The shooting rampage carried out by a young man who killed 20 Connecticut schoolchildren and six adults before killing himself does not justify arming teachers with guns, which would send "the wrong message" to kids, a Riverside-area lawmaker said today.
Mark Takano, recently elected to represent California's newly established 41st congressional district, released a statement responding to comments by Rep. Louie Gohmert, R-Texas, who on a Sunday television talk show argued for arming school officials to prevent the type of massacre that occurred Friday at Sandy Hook Elementary School in Newtown.
Gohmert suggested that if Hook's principal -- among the first of gunman Adam Lanza's victims -- had had immediate access to a firearm, she could have used it to "take his head off before he can kill those precious kids," instead of lunging "heroically (at the shooter) with nothing in her hands."
Takano said that, as a teacher of nearly 25 years, he was "appalled" by Gohmert's comments.

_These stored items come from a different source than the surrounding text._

Computed values

When LaNiCu₁₁ (P1̄, #2) is calculated with DFT (LDA), the DOS near EF (about ±0.4 eV) is 0.371 states/eV per atom.
We ran rVV10 on neutral v_Se (site 1 of 5) in HfPt₄Se₁₀ (P3̄m1, #164) (45 atoms per supercell) and found that its DOS near EF (about ±0.4 eV) is 0.296 states/eV per atom.
When Ni2CuAl2 (R3m) is calculated with DFT-r2SCAN, the theoretical Eg is 0.00 eV.
We ran DFT-r2SCAN on Cu substituting for Pd (site 1 of 4) in MnPd9Ag2 (P4/mmm) (1 in 18) and found that its DOS near EF (about ±0.4 eV) is 0.751 states/eV per atom, its spin polarization P close to the Fermi level is -11.80 %, its net spin magnetization integrated over the cell is 11.57 Bohr magnetons and its maximum spin magnetic moment on a single atom is 4.216 Bohr magnetons.
When Na_Cd in cadmium diarsenide (I4₁22, #98) (1 out of 8) is calculated with DFT-r2SCAN, the a-axis length is 8.090 Å, the lattice parameter c is 4.741 Å, the average bond length at the dopant site (4 nearest neighbors) is 2.856 Å and the ΔV_atom/V_atom is 1.685 %.
When Zn3Sn2O7 (Cmc21) is calculated with optB88-vdW, the theoretical width of the largest electronic gap close to EF is 1.339 eV and the theoretical highest occupied to lowest unoccupied eigenvalue gap is 1.339 eV.
When neutral v_La (next to 12 Al, 1 La and 3 Sr) in SrLa₃Al₈ (Cm, #8) (relative to the pure elements, supercell of 36 atoms) is calculated with PET-MAD-S 1.6 (machine-learned potential), the E_form is 2.26 eV.
We ran r2SCAN+SOC on Mg₄Pd₅Au (P4/mmm, #123) and found that its DOS near EF (about ±0.2 eV) is 0.276 states/eV per atom.
We ran DFT-r2SCAN on Mo2WAl3O12 (C2/m) and found that its mean atomic volume is 10.0 Å3/atom.
We ran DFT-r2SCAN on La2NiTiO6 (R-3) (remark: not the ground state) and found that its net magnetization is 0.20 μ_B/atom.
When neutral v_Zn (6-fold site) in MgZn₃Sn₂O₈ (C2/m, #12) (relative to the pure elements, supercell of 28 atoms) is calculated with DFT-PBEsol, the E_form is 5.64 eV.
When neutral Bᵢ in Ti₆Ga₂N (P4/mmm, #123) (36 atoms per supercell) is calculated with DFT-PBEsol, the DOS near EF (about ±0.4 eV) is 0.968 states/eV per atom.
When TaNbP₄ (P1, #1) is calculated with DFT-PBEsol, the G_Hill is 115.0 GPa, the Hill Young's modulus EH is 282.0 GPa, the Poisson's ratio (Hill) is 0.226, the longitudinal acoustic velocity (polycrystalline average) is 6.782 km/s, the isotropic aggregate VS is 4.036 km/s and the Debye temperature (elastic) is 532.6 K.
We ran DFT-r2SCAN on neutral v_Ru (14-fold site) in Hf₅Ru₆Sn (Immm, #71) (relative to the pure elements, supercell of 24 atoms) and found that its E_form is 2.17 eV.
We ran HSE12 on the (100) surface of TbNi2B2C (I4/mmm) (7.0 Å film) and found that its workfunction is 3.91 eV.
When the (001) surface of Al5S8 (F-43m) (4.9 Å film) is calculated with r2SCAN+D3(BJ)-ATM, the workfunction is 6.39 eV.
We ran DFT-HSE06 on the MgCd₃S₂Se₂ (112̄0) surface (R3m, #160) (d_slab = 4.2 Å) and found that its ⟨dNN⟩ is 2.473 Å, its film thickness measured between the outermost atomic centers is 2.742 Å and its minimum distance between any two atoms is 2.361 Å.
We ran r2SCAN+rVV10 on Rb₂AgCrCl₆ (P1, #1) and found that its net spin magnetization integrated over the cell is 9 Bohr magnetons and its maximum spin magnetic moment on a single atom is 2.840 Bohr magnetons.
We ran r2SCAN+rVV10 on the NiCu₃ (100) surface (I4/mmm, #139) (d_slab = 5.3 Å) and found that its DOS near EF (about ±0.2 eV) is 0.619 states/eV per atom.
When an ultrathin sheet of At₂Br (C2, #5) (thickness of 4 layers) is calculated with r2SCAN+D3(BJ), the EA is 5.10 eV.
We ran PBEsol+DMFT on SrRu2O6 (P-31m) and found that its largest screened d-shell local moment in the paramagnetic phase is 0.812 Bohr magnetons and its maximum equal-time d-shell moment is 1.862 Bohr magnetons.
When Si_P (site 2 of 2) in B₇N₅P₂ (R3m, #160) (25% Si doping) is calculated with PBEsol+D3(BJ) (remark: doubtful: the result may owe much to the strain of another method's geometry), the DOS near EF (about ±0.4 eV) is 0.078 states/eV per atom.
We ran DFT-r2SCAN on the Cu₈Se (100) surface (I4/mmm, #139) (d_slab = 3.9 Å) and found that its surface energy γ is 1.66 J/m2.
When Pt_Ni in nickel(II) orthosilicate (Fd3̄m, #227) (1 out of 8) is calculated with PBEsol+U, the net spin magnetization integrated over the cell is 14 Bohr magnetons and the maximum spin magnetic moment on a single atom is 1.807 Bohr magnetons.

"Our schools should be safe, positive environments, and having guns under teachers' desks or in closets not only sends the wrong message to our children, but puts their lives in danger the minute they enter school grounds, as every child would become a potential victim of a gun accident," the Democratic lawmaker said.
"We should be teaching our children that gun violence is never a way to settle differences and does not solve problems," he said.
Gohmert said Sunday that wherever concealed-carry gun laws are liberalized, there's a corresponding drop in crime. Published studies on the subject differ, however.
In the wake of the 9/11 terrorist attacks, Congress passed -- and then- President George W. Bush signed -- a law permitting properly trained and thoroughly vetted airline pilots to carry handguns aboard their flights for self-defense. According to the Federal Flight Deck Officers' Association, which represents armed commercial aviators, more than 10,000 members are qualified to carry guns onto their planes. To date, none have had to use them.
The 1990 federal Gun Free School Zones Act mandates that pistols and rifles must be locked in a case within 1,000 feet of a K-12 campus, with exceptions for law enforcement and concealed-weapons licensees. Violating the law is a felony.
Since it went into effect, however, shootings have occurred on at least three-dozen K-12 campuses -- often with multiple victims -- throughout the country, most recently in Newtown.